The first rule is to be entirely honest. Ideally, you and your spouse will agree on your end goal and your wishes regarding the separation itself. But, even when you disagree, you should really be entirely frank about what you have in mind. As we will see in the next section, the same honesty will be required when you talk to your children.
Given that you have children, the number one rule is to make sure they are as comfortable as possible. Therefore, you’ll need to clear the air regarding finances and living arrangements. Discuss the frequency of the time that you’ll be spending as a family, as well as the kind of interaction the two of you will be having. In everything that you discuss, remain respectful and with your kids’ wellbeing in mind.
What is important to remember is that trial separation means that one or both of you still believe that the marriage is salvageable. It will be the time during which you will get a chance to detach from the negatives and from the ruminations about how much your spouse annoys you. It will be the time to gain insight into your marriage and who you are as an individual and get back into the game with a fresh fervor.
Time to talk to the kids
Once you and your spouse have agreed on what this period will mean and how long it will last, and you expressed your hopes and requirements, it is time to share all of this with your children. Of course, you need to be honest, and not to misguide them.
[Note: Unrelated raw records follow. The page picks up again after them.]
Relaxed surfaces of Ir3Fe2 (I4/mmm)

Miller indices refer to the conventional cell with roughly a = 2.8 Å, c = 17.9 Å. A slab's termination, or an adsorbate's site, needn't be the most stable one. Unless it was free, the lattice is the bulk crystal's, which may come from another functional.

A (105) slab (20 Fe and 30 Ir atoms), relaxed in r2SCAN:
50
Lattice="5.4664 0 0 -1.4024 11.2947 0 0 0 23.0868" pbc="T T F"
Fe 1.392 0.575 7.146
Fe 4.125 0.575 7.146
Fe -0.002 7.413 7.196
Fe 2.731 7.413 7.196
Ir 1.358 9.67 7.238
Ir 4.091 9.67 7.238
Ir 0.005 2.862 7.255
Ir 2.738 2.862 7.255
Ir 1.357 5.158 7.278
Ir 4.09 5.158 7.278
Ir 0.012 1.147 9.31
Ir 2.745 1.147 9.31
Ir 1.366 7.969 9.342
Ir 4.099 7.969 9.342
Fe -0.003 10.214 9.337
Fe 2.73 10.214 9.337
Ir 1.371 3.507 9.442
Ir 4.105 3.507 9.442
Fe -0.003 5.773 9.39
Fe 2.73 5.773 9.39
Ir 1.374 6.334 11.543
Ir 4.107 6.334 11.543
Fe 0.006 8.554 11.494
Fe 2.739 8.554 11.494
Ir 1.362 10.813 11.512
Ir 4.095 10.813 11.512
Ir 1.386 1.856 11.575
Ir 4.119 1.856 11.575
Fe 0.008 4.114 11.593
Fe 2.741 4.114 11.593
Ir 1.376 9.162 13.645
Ir 4.109 9.162 13.645
Fe 0.017 2.454 13.749
Fe 2.75 2.454 13.749
Ir 1.382 4.699 13.745
Ir 4.115 4.699 13.745
Fe 0.017 6.896 13.697
Fe 2.75 6.896 13.697
Ir 1.404 0.227 13.777
Ir 4.138 0.227 13.777
Ir 1.39 2.998 15.848
Ir 4.123 2.998 15.848
Ir 1.39 7.511 15.808
Ir 4.124 7.511 15.808
Ir 0.01 9.806 15.832
Ir 2.743 9.806 15.832
Fe 0.025 0.799 15.941
Fe 2.758 0.799 15.941
Fe 0.017 5.256 15.891
Fe 2.75 5.256 15.891

A (103) slab (20 Fe and 30 Ir atoms), relaxed in r2SCAN with the first 18 atoms held:
50
Lattice="5.4664 0 0 1.3451 9.8838 0 0 0 26.2386" pbc="T T F"
Ir 2.748 2.093 11.118
Ir 5.481 2.093 11.118
Fe 2.733 9.779 11.618
Fe 5.466 9.779 11.618
Ir 1.374 7.616 12.134
Ir 4.107 7.616 12.134
Fe 2.748 5.454 12.65
Fe 5.481 5.454 12.65
Ir 1.388 3.256 13.15
Ir 4.121 3.256 13.15
Ir 2.762 0.96 13.605
Ir 5.495 0.96 13.605
Fe 2.748 8.645 14.105
Fe 5.481 8.645 14.105
Ir 1.388 6.483 14.621
Ir 4.121 6.483 14.621
Fe 2.762 4.32 15.137
Fe 5.495 4.32 15.137
Ir 1.369 9.788 7.247
Ir 4.102 9.788 7.247
Fe 2.744 7.675 7.694
Fe 5.477 7.675 7.694
Ir 1.356 5.535 8.239
Ir 4.089 5.535 8.239
Ir 2.739 3.284 8.693
Ir 5.472 3.284 8.693
Fe 1.393 1.083 9.063
Fe 4.126 1.083 9.063
Ir 1.367 8.766 9.654
Ir 4.101 8.766 9.654
Fe 2.728 6.608 10.165
Fe 5.461 6.608 10.165
Ir 1.372 4.395 10.68
Ir 4.105 4.395 10.68
Ir 1.405 2.168 15.659
Ir 4.138 2.168 15.659
Ir 1.387 9.719 16.048
Ir 4.121 9.719 16.048
Fe 2.761 7.507 16.567
Fe 5.494 7.507 16.567
Ir 1.392 5.312 17.169
Ir 4.125 5.312 17.169
Fe 2.76 3.171 17.669
Fe 5.493 3.171 17.669
Ir 1.409 0.951 18.035
Ir 4.142 0.951 18.035
Ir 1.401 8.585 18.509
Ir 4.134 8.585 18.509
Fe 2.763 6.496 18.943
Fe 5.496 6.496 18.943

A (107) slab (24 Fe and 36 Ir atoms), relaxed in r2SCAN:
60
Lattice="5.4664 0 0 1.3164 13.1298 0 0 0 25.104" pbc="T T F"
Ir 2.743 9.978 7.321
Ir 5.476 9.978 7.321
Fe 1.376 12.133 7.587
Fe 4.109 12.133 7.587
Ir 1.415 1.222 7.963
Ir 4.148 1.222 7.963
Fe 2.779 3.406 8.189
Fe 5.512 3.406 8.189
Ir 1.386 5.64 8.665
Ir 4.119 5.64 8.665
Ir 2.749 7.881 8.894
Ir 5.482 7.881 8.894
Fe 1.378 10.14 9.44
Fe 4.111 10.14 9.44
Ir 2.744 12.338 9.788
Ir 5.477 12.338 9.788
Fe 2.787 1.406 10.111
Fe 5.52 1.406 10.111
Ir 1.399 3.604 10.413
Ir 4.132 3.604 10.413
Ir 2.755 5.916 10.927
Ir 5.488 5.916 10.927
Fe 1.382 8.141 11.19
Fe 4.115 8.141 11.19
Ir 2.746 10.346 11.66
Ir 5.48 10.346 11.66
Fe 1.381 12.525 11.983
Fe 4.114 12.525 11.983
Ir 1.417 1.621 12.336
Ir 4.15 1.621 12.336
Ir 2.776 3.915 12.768
Ir 5.51 3.915 12.768
Fe 1.396 6.142 13.121
Fe 4.129 6.142 13.121
Ir 2.763 8.321 13.444
Ir 5.496 8.321 13.444
Fe 1.394 10.525 13.914
Fe 4.127 10.525 13.914
Ir 2.755 12.751 14.177
Ir 5.488 12.751 14.177
Ir 2.794 1.933 14.691
Ir 5.527 1.933 14.691
Fe 1.406 4.131 14.993
Fe 4.139 4.131 14.993
Ir 2.765 6.328 15.316
Ir 5.499 6.328 15.316
Fe 1.399 8.527 15.664
Fe 4.132 8.527 15.664
Ir 2.761 10.786 16.21
Ir 5.494 10.786 16.21
Ir 1.39 13.027 16.439
Ir 4.123 13.027 16.439
Fe 1.414 2.13 16.915
Fe 4.147 2.13 16.915
Ir 2.778 4.315 17.141
Ir 5.512 4.315 17.141
Fe 1.4 6.533 17.517
Fe 4.133 6.533 17.517
Ir 2.767 8.688 17.783
Ir 5.5 8.688 17.783

A (001) slab (8 Fe and 12 Ir atoms), relaxed in r2SCAN:
20
Lattice="3.8755 0 0 0 3.8552 0 0 0 30.4062" pbc="T T F"
Ir 0 0 7.247
Ir 1.938 1.928 7.247
Fe 1.938 0 8.914
Fe 0 1.928 8.914
Ir 0 0 10.728
Ir 1.938 1.928 10.728
Fe 1.938 0 12.459
Fe 0 1.928 12.459
Ir 0 0 14.252
Ir 1.938 1.928 14.252
Ir 1.938 0 16.154
Ir 0 1.928 16.154
Fe 0 0 17.947
Fe 1.938 1.928 17.947
Ir 1.938 0 19.678
Ir 0 1.928 19.678
Fe 0 0 21.492
Fe 1.938 1.928 21.492
Ir 1.938 0 23.159
Ir 0 1.928 23.159

Relaxed surfaces of NaHf3N4 (C2/m)

Miller indices refer to the conventional cell with roughly a = 10.7 Å, b = 3.2 Å, c = 5.6 Å, beta = 100.0°. A slab's termination, or an adsorbate's site, needn't be the most stable one. Unless it was free, the lattice is the bulk crystal's, which may come from another functional.

A (101) slab (15 Hf, 20 N and 5 Na atoms), relaxed in r2SCAN:
40
Lattice="3.2149 0 0 0 12.9948 0 0 0 24.1629" pbc="T T F"
Na 1.607 8.129 7.22
N 0 0.127 7.533
N 0 3.179 7.638
N 0 6.188 7.617
N 0 10.11 7.614
Hf 1.607 4.851 7.659
Hf 1.607 11.452 7.749
Hf 1.607 1.624 7.781
N 1.607 4.875 9.739
Hf 0 9.653 9.715
N 1.607 1.771 9.841
Hf 0 6.526 9.813
N 1.607 8.099 9.83
N 1.607 11.2 9.814
Na 0 12.969 9.895
Hf 0 3.285 9.975
N 0 6.643 12.034
N 0 9.754 11.961
Hf 1.607 1.542 12.055
N 0 3.046 12.129
Na 1.607 4.844 12.081
Hf 1.607 8.147 12.108
Hf 1.607 11.342 12.081
N 0 12.929 12.202
Hf 0 6.404 14.188
N 1.607 1.589 14.332
Hf 0 3.163 14.35
N 1.607 7.918 14.322
Na 0 9.715 14.267
N 1.607 11.484 14.349
Hf 0 0.035 14.448
N 1.607 4.814 14.423
Hf 1.607 8.065 16.382
Hf 1.607 11.231 16.414
N 0 3.501 16.546
Hf 1.607 4.838 16.504
N 0 6.51 16.525
N 0 12.573 16.548
N 0 9.562 16.63
Na 1.607 1.56 16.942

A (31-1) slab (15 Hf, 20 N and 5 Na atoms), relaxed in r2SCAN:
40
Lattice="6.4463 0 0 -3.1304 6.3876 0 0 0 24.4134" pbc="T T F"
Na 1.712 4.808 7.27
N 0.173 0.122 7.471
N 3.151 0.071 7.729
Hf 1.642 1.632 7.708
N -0.051 3.122 7.72
N 3.426 3.131 7.685
Hf 4.913 1.528 7.805
Hf -1.535 4.829 7.766
N 1.717 1.704 9.762
Na 0.006 0.001 9.95
N 4.808 1.616 9.902
Hf 3.197 3.283 9.909
N -1.494 4.761 9.851
Hf 0.062 3.148 9.971
Hf 0.152 6.37 9.959
N 1.581 4.722 10.055
N 3.348 3.271 12.068
Na 1.603 1.595 12.207
Hf 4.827 1.595 12.207
N -0.031 3.237 12.208
Hf 1.67 4.714 12.236
Hf -1.594 4.864 12.178
N 0.107 6.341 12.205
N 3.175 6.306 12.345
Hf 3.145 0.042 14.442
N -1.505 4.855 14.358
N 4.845 1.573 14.511
Hf -0.076 3.207 14.455
Na 3.201 3.189 14.464
Hf 3.325 6.294 14.504
N 1.57 4.816 14.562
N 1.49 1.486 14.652
Hf 4.74 1.662 16.608
Hf 1.611 4.748 16.648
N 3.258 0.068 16.694
N 6.227 0.059 16.728
Hf 1.565 1.558 16.705
N 0.055 3.119 16.684
N 3.033 3.068 16.943
Na -1.636 4.769 17.143

A (201) slab (18 Hf, 24 N and 6 Na atoms), relaxed in r2SCAN:
48
Lattice="6.4299 0 0 -1.6075 8.4559 0 0 0 25.3832" pbc="T T F"
Na -0.001 0.402 7.129
N 1.576 1.9 8.079
N 4.854 1.9 8.079
Hf 3.217 3.108 8.519
Hf -0.001 3.173 8.586
N 1.611 4.806 8.771
N 4.819 4.805 8.764
Hf 0.006 6.184 9.419
Hf 3.209 6.163 9.406
N 4.822 7.759 9.61
N 1.608 7.736 9.698
Hf 4.815 0.85 9.934
Hf 1.615 0.857 9.933
N 3.215 2.309 10.447
N 0.001 2.313 10.483
Na 1.616 4.021 11.005
Na 4.814 4.021 11.001
N 0 5.772 11.429
N 3.216 5.781 11.425
Hf 4.825 7.247 11.918
Hf 1.606 7.257 11.926
N 1.608 0.371 12.165
N 4.821 0.374 12.162
Hf 0 1.876 12.692
Hf 3.215 1.876 12.692
N 1.609 3.379 13.221
N 4.822 3.382 13.218
Hf -0.003 4.962 13.466
Hf 3.216 4.952 13.458
N 1.606 6.427 13.959
N 4.823 6.436 13.954
Na 0.009 8.188 14.382
Na 3.206 8.188 14.378
N -0.001 1.44 14.9
N 3.215 1.444 14.936
Hf 1.615 2.903 15.45
Hf 4.815 2.895 15.451
N 3.214 4.473 15.685
N 0.001 4.449 15.773
Hf 1.613 6.046 15.978
Hf 4.816 6.024 15.964
N 0.004 7.403 16.619
N 3.212 7.402 16.613
Hf 0.001 0.58 16.797
Hf 3.213 0.645 16.864
N 1.575 1.853 17.304
N 4.854 1.853 17.304
Na 0.001 3.351 18.255

A (001) slab (18 Hf, 24 N and 6 Na atoms), relaxed in r2SCAN:
48
Lattice="5.5789 0 0 1.8527 6.1572 0 0 0 31.4347" pbc="T T F"
Na 5.216 0.108 7.203
N 4.399 2.004 8.389
N 5.342 5.135 8.389
Hf 3.762 3.899 8.899
Hf 2.777 0.85 8.968
N 1.827 2.808 9.63
N 2.726 5.893 9.57
Hf 5.569 1.687 10.171
Hf 6.503 4.751 10.152
N 3.638 0.58 10.834
N 4.57 3.665 10.81
Hf 2.74 2.536 11.706
Hf 3.667 5.608 11.705
N 0.987 1.381 12.184
N 1.918 4.46 12.177
Na 4.532 0.313 12.966
Na 5.458 3.396 12.963
N 3.422 2.328 13.745
N 4.348 5.405 13.738
Hf 1.636 1.186 14.327
Hf 2.562 4.265 14.329
N 5.414 0.049 15.113
N 6.339 3.129 15.111
Hf 4.463 2.014 15.717
Hf 5.39 5.093 15.717
N 2.588 0.9 16.324
N 3.513 3.979 16.322
Hf 1.712 2.843 17.108
Hf 2.638 5.921 17.106
N 5.505 1.701 17.689
N 6.432 4.78 17.696
Na 3.469 0.633 18.471
Na 4.395 3.716 18.469
N 2.361 2.647 19.25
N 3.283 5.726 19.258
Hf 0.608 1.492 19.729
Hf 1.533 4.578 19.73
N 4.357 0.364 20.625
N 5.289 3.449 20.601
Hf 3.358 2.341 21.263
Hf 4.277 5.435 21.283
N 1.521 1.221 21.805
N 2.475 4.292 21.865
Hf 5.165 0.13 22.536
Hf 6.15 3.179 22.467
N 4.528 2.024 23.046
N 5.438 5.051 23.046
Na 3.711 3.921 24.231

But, based on their age and temperament, you will also need to adapt the story into a kid-friendly version.
If you’re separating because of an infidelity, for example, and the inability of the cheated-on spouse to get over it at the moment, the children don’t really need to know that. What they should hear is that mom and dad don’t get along very well lately (which they surely know by now) and that in order for that to be fixed, they will take some time apart from each other.
Most importantly, you cannot overemphasize that nothing regarding separation is your children’s fault.
Let them know that all sorts of partnerships get in trouble sometimes and that there was nothing that they did or did not do that could influence that.
Also, be there to answer all the questions that your children might have, so that they are well prepared for this period, with the littlest surprises possible.
The trial period has ended, now what?
When the trial separation ends, the couple has to make a decision. Whether it is towards the positive outcome, or towards a divorce, any decision is better than leaving things at status quo. This is because problems in marriage don’t just go away, they take a lot of work and dedication, as practice shows.
To your children, you should announce your decision in the same manner as the one regarding the separation. Whatever you’ve decided, let them know that they’re loved by both of you, that they will be taken care of whatever happens, and that they will always be treated with honesty and respect.